You will not find anything more eloquent than this:
At Busch Stadium in St. Louis, there was a section deep beyond left centerfield with the retired numbers from Cardinals history on waving flags. Now, I am not sure how far away from home plate those flags were, but they were nowhere near reachable off any bat I have ever seen swung. Yet McGwire would hit them like he was playing rocket golf, or some twisted form of croquet.
I knew that what I was seeing was impossible. When you play the game long enough, you develop a sixth sense for the realm of the possible. You learn your body’s limitations (and your opponents’ bodies) in short order, because knowing is integral to your longevity. Sure, limits are pushed, but it doesn’t happen overnight. I played centerfield and had to know that when Chad Kreuter or Todd Zeile hit a ball, there was a good chance it would come off their bats with no spin, making it dance unpredictably while I was trying to catch it in the outfield. I could tell from the angle of Vladimir Guerrero’s bat and the location of the pitch when the ball was going to slice away from me. From bat-ball contact I could tell to a fine degree where a ball would end up long before I got there. As the Phillies announcers always used to say to me, “I knew right away when you had the ball in your sights, and then you would just be there.”
That’s because it was my job to be there — to know the field, the wind, the conditions so well that I could take the ball out of the equation after contact, and get to where it was supposed to be. I had all the data I needed without relying on my eyes exclusively. I could run to the spot and wait for the ball while getting into position to throw to the next base (should a runner be on base).
The first time I questioned those instincts was during a game against the Kinston Indians and Manny Ramirez in 1992. It was my first full minor league season with the Winston-Salem Spirits of the famed Carolina League. I was in centerfield and Manny hit a line drive into the gap in right-center. No problem, I thought. I’ll run at an angle and cut the ball off near the warning track. Even if can’t quite get there to catch it, maybe I can hold him to a double.

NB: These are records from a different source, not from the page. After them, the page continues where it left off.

Machine-learning estimates for possibly hypothetical materials (not calculations).

ML-DFT (r2SCAN) gives the (111) surface plane of InPtSn intermetallic (Pnma, orthorhombic) a γ<sub>surf</sub> of 0.81 J/m^2.
ML-r²SCAN+rVV10 gives the (100) surface plane of strontium lanthanum aluminum oxide SrLa<sub>2</sub>Al<sub>2</sub>O<sub>7</sub> (I4/mmm, tetragonal) a γ<sub>surf</sub> of 1.63 J/m^2.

formula, symmetry, theory, bulk modulus [GPa]
Ag₉Au₁₇Te, "Imm2, orthorhombic", ML-r2SCAN, 126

{"formula": "Ta₆FeCo₃Ge₂ (tantalum iron cobalt germanide)", "sg": "#42", "xc": "ML-r2SCAN meta-GGA", "dielectric loss factor ε″ at 633 nm wavelength": 24.8}
{"formula": "Sc2NbZn7Cr2", "sg": "P4/nmm", "xc": "ML-r2SCAN meta-GGA", "DOS(EF) [per eV per atom]": 0.353}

# Approximate values from a learned model for possibly hypothetical materials (not first-principles results)

Compound	Space group	System	Functional	Remark	Result
YCuOSe	P4/nmm	Y-site Nd (Nd_Y), in the growth that favours it most	ML-r²SCAN with HSE06 band edges	further charges may be stable	defect formation energy E^f for a mid-gap Fermi level 0.0 eV
Sr₂CuInO₄	P2₁/c	-	ML-r²SCAN	-	conduction-band effective mass 0.5 m_e
RbMnAs	P4/nmm	-	ML-r²SCAN+rVV10	without LO-TO splitting	highest Γ-point phonon frequency 222 cm^-1
Sr23Ca7Hf4Sc2O41	Cmmm	-	ML-r²SCAN	-	static εr 16
La₃CSb	P6₃/mmc	-	ML-r²SCAN, quasi-harmonic to first order	-	direction-averaged linear expansion coefficient αL(300 K) computed with the r2SCAN functional 11 10⁻⁶/K
InAs0.75P0.25/In0.125Ga0.875As on Ge(110)	-	-	ML-HSE06+SOC	this method failed a lab check	VBM of InAs₀.₇₅P₀.₂₅ relative to In₀.₁₂₅Ga₀.₈₇₅As 0.2 eV
YTi₂Ir₂	I4/mmm	-	ML-r²SCAN	-	enthalpy of formation -0.9 eV/atom
Zn2TeSe	Cm	Te on Se's site, in the growth that favours it most	ML-r²SCAN+rVV10 with HSE06 band edges	further charges may be stable	defect formation energy E^f for a mid-gap Fermi level 0.0 eV
C₂₀H₁₄N₄	P-1	C–H exchange defect, charge: 0	ML-r²SCAN	-	E_f (close antisite pair) 0.8 eV
Co₅₅Nb₃₆Ta₉ glass	-	-	ML-r²SCAN	a learned potential made the glass	E_form 0.1 eV/atom
Ba₂Cu₂SbAs	P-6m2	-	ML-r²SCAN+rVV10	-	enthalpy of formation -0.9 eV/atom
Mg₃Mn₂O₇	Cmc2₁	-	ML-r²SCAN	-	enthalpy of formation -2.5 eV/atom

# ML estimates for known or invented materials

Calculations on Al2O3 with a Hf3Ta metal gate with ML-r2SCAN meta-GGA (remark: a learned potential made the glass) yield a unrelaxed work of separation of 3.98 J/m². With ML-r2SCAN meta-GGA, we obtain for TmBi2Te4Cl (No. 123) (at a temperature of 300 K) an isotopically pure lattice thermal conductivity of 1.36 W/(m K). With ML-r2SCAN meta-GGA, we obtain for amorphous Si25.1La8.5Mg6.9O39.3N20.3 (remark: a learned potential made the glass) a formation energy of -2.43 eV/atom. Calculations on the cubic RbGeI3 (110)/scheelite-type SrZnF4 (001) interface with ML-r²SCAN+rVV10 with HSE06 band edges yield a valence offset (film less substrate) of 5.41 eV. Calculations on N vacancy hopping in mercury zirconium nitride (HgZr4N3) (No. 160) (path: the easiest) with ML-r²SCAN on a learned potential's paths yield a migration barrier of 2.90 eV. With ML-r²SCAN+rVV10 with HSE06 band edges, we obtain for a N dopant on a Se site (N_{Se}) in In6Ga4Se9S4 (No. 36) (remark: further charges may be stable) a transition level above valence band (0/-1) of 0.48 eV. With ML-r²SCAN with HSE06 band edges, we obtain for Ti2Ga/diamond (111) (remark: this method failed a lab check) an electron barrier of 3.90 eV. With ML-r2SCAN meta-GGA, we obtain for the (101) face of scandium silicide (Sc2Si) (No. 140) a surface energy of 1.40 J/m2.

Estimates, from a fitted model

Columns: ML-estimated atomic volume [Å³]; ML-estimated melting point [kelvins]; ML-estimated rigidity modulus [gigapascals]; ML-estimated Debye temperature [K]; ML-estimated heat of formation [eV/atom]
Pr4Au2O9 = 14.91, 1892, 55, 327, -2.6
FeCaC2O3F5 = 13.13, 815, 21.6, 370, -2.4
CuHfAs₂ = 17.19, 1471, 49.5, 276, -0.65
NaBaAs = 30.0, 1372, 21.2, 228, -1.0
TaP₃ = 15.77, 1704, 95, 468, -0.58
LiHf₂O₅ = 12.33, 2296, 70, 422, -3.5
ordered Mg₀.₅Cd₀.₅Se = 27.0, 1465, 15.7, 211, -1.1
FeSr₂Na₂P₃O₁₂ = 12.54, 1331, 39.6, 466, -2.7
TbCdAsO = 19.00, 1757, 40.0, 276, -1.9
ZrNa₈As₄ = 25.1, 1167, 15.9, 270, -0.67
CrEu₂C₃ = 15.41, 1709, 51, 324, -0.29
VH14C5NO4 (P21) = 8.67, 412, 9.5, 354, -0.52
NiNaBN₂O₁₁ = 13.48, 515, 13.1, 313, -0.72
TlTaS₂ = 21.2, 1443, 23.6, 162, -1.0
Zn₄P₆SN₁₂ = 11.86, 1608, 84, 649, -0.70
RbDyH₂C₂SO₉ = 12.80, 863, 16.9, 313, -1.9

ML-r²SCANh predicts that Al2SSe2 [#109] has a static dielectric constant of 6.32.

ML-r²SCAN+rVV10 with HSE06 band edges gives monolayer InSe on ZrN(100) (remark: this method failed a lab check) an electron barrier of 0.26 eV.

ML-r²SCAN+rVV10 predicts that amorphous As23In3Se74 (remark: a learned potential made the glass) has a density of 4.43 g/cm³.

ML-r²SCAN+rVV10 predicts that the (0 0 1) face of Ba2TeS [#122] has a surface energy of 0.46 J/m².

ML-r2SCAN predicts that the (1 0 1) face of V2Al12Ba3GeO28 [#4] (from the bulk band edges) has an ionization potential of 7.13 eV.

ML-DD-RSH-CAM gives Li_{Ca} in titanite-type TaAlCaO5 (remark: further charges may be stable) a transition level above valence band (0/-1) of 2.17 eV.

ML-r²SCAN+rVV10 with HSE06 band edges gives N_{O} in Sc2Mo3O12 [#2] (growth conditions giving the lowest defect formation energy) (remark: further charges may be stable) a formation energy with Fermi level in mid gap of 3.70 eV.

ML-r²SCAN+rVV10 predicts that amorphous 84.4HfO2–11.6Ta2O5–4Nb2O5 (mol%) (remark: a learned potential made the glass) has a density of 8.79 g/cm³.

Compound & Theory & Remark & Result \\
\hline
NbB$_2$(0001)/hexagonal MoTe$_2$(0001) & ML-r2SCAN+rVV10 & this method failed a lab check & work of separation W$_{sep}$ 1.8 J m-2 \\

Well, the ball hit part-way up the light tower, well over the fence for a home run. I could not believe my eyes. Up until that moment, I’d never seen anyone who could hit a home run to the opposite field, let alone a missile like that. It was stunning. As far as I knew, this was pure hitting ability. Ability that none of my college opponents had possessed.
Fast forward to my major league career, by which time I was a science student of the game. Ballistics, anticipation, planning — all were part of it.
Then I saw Mark McGwire and I had to adjust my eyes once again.
As before, I chalked it up at first to the evolution of baseball, even as I wondered about its legitimacy. But enhanced or not, it was happening, and I still had to figure out a way to compete. My sixth sense had tapped me on the shoulder and said, “This is not right.” But that was not evidence in a court of law. It is sort of like finding out a co-worker might be doing something shady, yet knowing that you still have to do your job. And, in the outfield, I had to do mine.
Glanville's piece is from the opinion section of the New York Times. Everyone should read it and reflect on it. The steroid era is, I hope, over. The players, the statistics, and the game itself are all tainted.
Throw out the numbers. Roger Maris, you're still the single season home run king.